Love my phlox - take no looking after at all and flower for ages. Here are some of mine this year ...
Bekkie - not sure about specialist growers but hayloft do great deals on phlox (10 plants for £10 etc) - but you have to be prepared to grow them from bareroot. They also take well from cuttings - can you beg some from your neighbour. Do you have a GH?
Keep your eyes open. last year Hayloft Plants did an offer of 10 different Phlox for a very reasonable price. They may well repeat it.
We have about 15 different ones, but they have been decimated by molluscs this year, to the extent that some of them have completely gone.
They are also martyrs to mildew in dry soil or very dry weather.
In my garden they only seem to do well in beds that are fairly moist They seem to sulk in dry areas. Mine cope well with a little shade.
Iv got a couple,one in full sun and one in partial shade and they both do well. I use those circular stakes on them because they take a bit of a battering if the wind is the right direction. Apart from that they need very little care. One of them is varigated and the flowers are white with a little purple/cerise eye. I didnt really liked it until I moved it next to a purple (Oh senior moment cant think of the name upright plant, spiky flowers a bit like veronica) and a bright cerise salvia. It looks really lovely and picks up the colours in the other plants.
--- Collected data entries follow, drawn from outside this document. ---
First-principles data

r²SCAN gives tetragonal TaBe2B2 in I4/mmm a calculated density of 8.53 g/cm3, an E_compound − E_competing phases of 51 meV per atom, an E_coh of 5.98 eV per atom and a DOS at E_F of 0.28 per eV per atom.

rev-vdW-DF2 gives rhombohedral YInSe2 in R-3m a calculated density of 5.33 g/cm3 and an E_compound − E_competing phases of -5 meV per atom.

r²SCAN+D4 gives orthorhombic AuSH in Aem2 a calculated density of 7.02 g/cm3 and an E_compound − E_competing phases of -21 meV per atom.

GGA-PBEsol gives orthorhombic SrZn4Al in Cmmm a calculated density of 5.74 g/cm3 and a DOS at E_F of 0.29 per eV per atom.

r²SCAN+rVV10 gives tetragonal indium monosulfide (InS) in I4/mmm a calculated density of 5.54 g/cm3 and an E_coh of 3.54 eV per atom. Experimentally, InS (Pnnm) has a density of 5.18 g/cm³.

r²SCAN gives tetragonal BaAc2PdO5 in P4/mbm a calculated density of 8.53 g/cm3, an E_compound − E_competing phases of -6 meV per atom and an E_coh of 5.87 eV per atom.

optB86b-vdW predicts that hexagonal NbHSe2 in P63/mmc has a calculated density of 6.14 g/cm3 and an E_compound − E_competing phases of -52 meV per atom.

r²SCAN+rVV10 gives LaRhC2 in Amm2 a calculated density of 7.41 g/cm3, an E_compound − E_competing phases of 20 meV per atom, an E_coh of 6.80 eV per atom and a DOS at E_F of 0.15 per eV per atom.

r²SCAN gives MgHf3N4 in Pm-3m a calculated density of 11.33 g/cm3, an E_compound − E_competing phases of -18 meV per atom, an E_coh of 6.82 eV per atom and a DOS at E_F of 0.14 per eV per atom.

r²SCAN gives CuZnS4 in P21/c a calculated density of 4.23 g/cm3, an E_compound − E_competing phases of 92 meV per atom, an E_coh of 3.20 eV per atom and a DOS at E_F of 0.30 per eV per atom.

r²SCAN+rVV10 predicts that rhombohedral ScInO2 in R-3m has a calculated density of 5.62 g/cm3, an E_coh of 5.89 eV per atom and a DOS at E_F of 0.043 per eV per atom.

r²SCAN+rVV10 predicts that orthorhombic palladium disulfide has a calculated density of 4.95 g/cm3, an E_compound − E_competing phases of -30 meV per atom and an E_coh of 3.88 eV per atom. Measurements on PdS2 (Pbca) find a density of 4.75 g/cm³.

crystal, symmetry, system, functional, remark, result
Ba3SnS4, "Pmm2, No. 25", -, PBEsol, -, theoretical widest DOS gap near the Fermi level EF 0.926 eV; theoretical E_LUMO − E_HOMO 0.926 eV
In5Ga2As2Sb5, "R3m, No. 160", "neutral Sb monovacancy (site 2 of 5), 42-atom cell, from the pure elements", HSE06, doubtful: it includes the strain energy of another functional's geometry, formation energy 3.24 eV
In3Al2As4Sb, "Imm2, No. 44", "(010) facet, 6.4 Å film", r2SCAN+D3(BJ), -, surface energy 0.80 J m⁻²
MoVS4, "Cm, No. 8", "sheet, 2 layers", SCAN+rVV10, -, N(E) within ~0.2 eV of EF 0.458 states/eV per atom
VPt3, -, "(001) film, about 9 Å thick ({0001} on the underlying hexagonal axes), with Pd for the outermost Pt", r2SCAN, doubtful, N(E) within ~0.2 eV of EF 0.832 states/eV per atom; electron spin polarization in an energy window around EF 18.70 %; largest on-site spin moment 1.802 μB
YbPb3, Pm-3m, "(111) surface, 5.6 Å film", HISS+SOC, -, vacuum work function 3.45 eV
MgCdTe2, "Pmn2_1, No. 31", "(100) facet, 11.4 Å film", vdW-DF-cx, -, ionization potential 5.67 eV
ScCuSe2, "C2/m, No. 12", "(001) facet, 11.7 Å film", HSE12s, -, theoretical lowest direct bandgap 1.898 eV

Calculated properties

MACE-MPA-0 (machine-learned potential) gives BeSeO₄ (beryllium selenate) [I4̄] (in the BeSO₄ lattice) (remark: without LO-TO splitting) a highest optical phonon frequency at Γ of 853 1/cm.
Stillinger-Weber (force field) predicts that CdHgSTe [P3m1] (ε_biax = -0.5% in the (0001) plane) (remark: without LO-TO splitting) has a highest optical phonon frequency at Γ of 331 1/cm.
SevenNet-l3i5 (machine-learned potential) gives BaHfZn₂ [P4/mmm] (+2% [110] uniaxial strain, lateral dimensions fixed) (remark: doubtful: it relaxed to a cell whose proportions differ from the given one's by over 8%; without LO-TO splitting) a highest optical phonon frequency at Γ of 162 1/cm.
PBEsol predicts that Mg₃Mn [Pm3̄m] (remark: without LO-TO splitting) has a highest optical phonon frequency at Γ of 296 1/cm.
r²SCAN predicts that trigonal Te [P3221] (+1.2% uniaxial strain along [0001]) (remark: without LO-TO splitting) has a highest optical phonon frequency at Γ of 140 1/cm. Experiment gives unstrained Te (trigonal, P3121) a highest zone-centre phonon of 140 cm⁻¹ (300 K, Raman scattering).
PBEsol predicts that Zn₂STe [P3m1] (at 1.5 GPa) (remark: without LO-TO splitting) has a highest optical phonon frequency at Γ of 319 1/cm.
SevenNet-0 (machine-learned potential) predicts that CsLiNb2O6 [R32] (remark: without LO-TO splitting) has a highest optical phonon frequency at Γ of 813 1/cm.
TPSS gives Ba₂AgSb [Fm3̄m] (ε_biax = +3% in the (001) plane) (remark: without LO-TO splitting) a highest optical phonon frequency at Γ of 85 1/cm.
PET-MAD-S 1.6 (machine-learned potential) gives Zr₂CN [P4/mmm] (+1.5% strain applied along the [100] axis) (remark: without LO-TO splitting) a highest optical phonon frequency at Γ of 482 1/cm.
PET-OMat-S+D3(BJ) (machine-learned potential) predicts that CrSi2 [P6422] (+2.4% uniaxial strain along [0001]) (remark: without LO-TO splitting) has a highest optical phonon frequency at Γ of 471 1/cm. As measured, unstrained CrSi2 (P6422) has a highest zone-centre phonon of 456 cm⁻¹ (single crystal, 295 K, circularly polarised Raman).
SevenNet-0 (machine-learned potential) gives PbCaTi2O6 [I-42m] (remark: without LO-TO splitting) a highest optical phonon frequency at Γ of 769 1/cm.
PBE predicts that Ba₂AlNbO₆ (barium aluminum niobate) [Fm3̄m] (remark: without LO-TO splitting) has a highest optical phonon frequency at Γ of 729 1/cm.
PET-OMat-S (machine-learned potential) gives Hg₂SSe [P3m1] (remark: without LO-TO splitting) a highest optical phonon frequency at Γ of 251 1/cm.
MACE-MPA-0 (machine-learned potential) gives Ir₂PdNiSi₄ [Pm] (remark: without LO-TO splitting) a highest optical phonon frequency at Γ of 400 1/cm.
rigid-ion Morse (force field) gives cassiterite (tin dioxide) (ε_biax = -0.75% in the (110) plane) (remark: without LO-TO splitting) a highest optical phonon frequency at Γ of 872 1/cm. When unstrained SnO2 (rutile, P42/mnm) is measured, the highest zone-centre phonon is 777 cm⁻¹ (single crystal, B2g mode).
r²SCAN gives C16 Zr₂Fe (+1.5% [100] uniaxial strain, lateral dimensions fixed) (remark: without LO-TO splitting) a highest optical phonon frequency at Γ of 248 1/cm.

Computed values

When Mg₂BaPAs in P4mm is calculated with PET-OMat-S+D3(BJ) (machine-learned potential), the average volume per atom is 28 Å³ per atom.
We ran rev-vdW-DF2 on Sn₂Ge₂Se₃Te in Pm and found that its average electron effective mass is 0.29 m_e.
We ran r²SCAN on NiCoSi₂ in Pmn2₁ and found that its density of electronic states g(E) within roughly 0.2 eV on either side of the Fermi level is 0.332 states/eV per atom.
We ran MACE-MPA-0 (machine-learned potential) on Al₂GaInO₆ in R3 (uniaxially strained by +3% along [11̄00]) and found that its average volume per atom is 10 Å³ per atom.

Simulation summary

With r2SCAN+rVV10, we obtain for Cmcm FeAl6(100) on Pa-3 RuTe2(110) a shortest distance across of 2.42 Å and an interface dipole of -0.801 eV.

With r2SCAN+rVV10, we obtain for Fm-3m Au(111) on R-3 Y6WO12(10-11) a shortest distance across of 2.25 Å and an interface dipole of 1.16 eV.

Calculations on body-centered cubic Mo(111) grown on tetragonal SrMoO4(001) with r2SCAN+rVV10 yield a shortest distance across of 1.90 Å and an interface dipole of 0.400 eV.

With r2SCAN+rVV10, we obtain for TaN(10-10) [P-62m] grown on monoclinic La2Si2O7(001) a shortest distance across of 1.94 Å.

Calculations on Fm-3m Rh2P(110) on Pm-3m Rb3AuO(110) with r2SCAN+rVV10 yield a shortest distance across of 3.47 Å and an interface dipole of 3.31 eV.

With r2SCAN+rVV10, we obtain for rhombohedral Bi(01-12) grown on tetragonal PrOBr(001) a shortest distance across of 3.67 Å and an interface dipole of 0.0432 eV.

With r2SCAN+rVV10, we obtain for P6422 TaSi2(0001) on P212121 BaSiO3(001) a shortest distance across of 1.90 Å and an interface dipole of 3.27 eV.

Calculations on orthorhombic Sn2S3(001) grown on trigonal SiO2(01-11) with r2SCAN+rVV10 yield a shortest distance across of 1.99 Å.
[DFT-r2SCAN] Zn2GaAl [C2/m], -2.4% biaxial strain in the (001) plane (remark: doubtful): energy relative to the unstrained cell = 10.76 meV/atom
[SCAN+rVV10] Ti2Hf3Se7Te3 [P3m1]: density of states within about 0.4 eV of the Fermi level = 0.306 states/eV per atom
[DFT-HSE06] Pt3SSe3Te2 [Cm], (001) plane strained biaxially by -1%: calculated band gap = 0.0 eV
[DFT-r2SCAN] BiSnS [C2/m], at 6 GPa: density of states within about 0.2 eV of the Fermi level = 0.203 states/eV per atom
[DFT-PBEsol] hcp Cu: density of states within about 0.2 eV of the Fermi level = 0.321 states/eV per atom, mean Fermi velocity = 9.990 10⁵ m/s, shear modulus (Hill average) = 57.64 GPa, Young's modulus (Hill average) = 154.8 GPa, elastic constant C11 = 246.2 GPa, elastic constant C12 = 141.4 GPa [measured: Cu (fcc, Fm-3m): shear modulus 46 GPa; Cu (phase not stated): Young's modulus 120 GPa (173 K)]
[DFT-HSE06] BiSn2Cu4Sb [F222]: density of states within about 0.2 eV of the Fermi level = 0.374 states/eV per atom
[DFT-HSE06] LiNi2 [Pnma], on the lattice of MgNi2: density of states within about 0.4 eV of the Fermi level = 0.307 states/eV per atom, spin polarisation near the Fermi level = -24.50 %, largest spin moment on one atom = 0.828 μB
[DFT-r2SCAN] CdZnLa4As8 [I-42m], uniaxial strain ∥ [100]: +0.5%: lattice constant c = 21.39 Å, density = 6.389 g/cm³, mean distance to the nearest neighbour = 2.779 Å, shortest distance from La to its first shell of neighbours = 3.030 Å, longest distance from La to its first shell of neighbours = 3.470 Å, mean transverse strain = -0.134 %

{"compound": "α-trisilicon tetranitride", "space_group": "No. 159", "method": "r²SCAN", "average ε∞": 4.028, "expt.": "Si3N4 (amorphous): electronic permittivity = 3.8"}
{"compound": "Rb2PtSi2", "space_group": "No. 164", "method": "PET-OMat-S (machine-learned potential)", "ΔHf [eV per atom]": -0.05}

Mine are good at the moment, are they easy to do from seed, I have been deading heading but could leave some on, and what about root division or is it just cuttings?.
I have dark pink and white ones.
I had some hayloft phlox this year. When they hadn't arrived way past the due date , I emailed. They said they had been sent but would send again. They eventually arrived mid July , even though I said it was far too late, along with penstemon, that I had asked for money back, again far too late. 1 penstemon died 2 days later., but the rest are growing, but will not flower this year. Out of 12 bare root phlox, 5 have shown signs of life, they rest appear to be dead, and certainly none will flower this year. I am giving them the full 8 weeks I was told they might take to break dormancy, then I will be putting in another complaint. The salvias I ordered at the same time(April), arrived in June and are doing really well.
Hope you posted on the good guys thread fidget.
Very unusual for Hayloft, their service is reckoned to be one of the best.
The Phlox I got were from an offer in Saga Magazine. They came as dried roots, but when soaked overnight and potted up, they grew away. For the price I paid I could not complain about what I got.
They are definitely running to seed Bekkie, shall we keep some when ripe and have a go. There is not much cutting material yet, but I will keep an eye on them, phlox for next year?
Dark pink, light pink and white.
I have to say that I have never seen seeds on Phlox paniculata, in any of our gardens in the last 45 years. Be interesting to see if they DO set seed. Obviously they must or there would be no new varieties, but possibly not in British conditions.
Please keep us informed of progress and germination rates.
the more or less original ones-bright eyes, davidii and that pinky purply magenta one seed around and about but the hybrids one would like seem not to. for a few years davidii were a curse comparable to asters but have now been replaced by leucanthemum as worst offenders. does anyone have any thoughts on why plants go through cycles of exuberant seeding then fade and sometimes stop. at various times ive been overwhelmed with centranthus, echinacea, asters, leucanthemum and phlox-then suddenly its hard to find a seedling.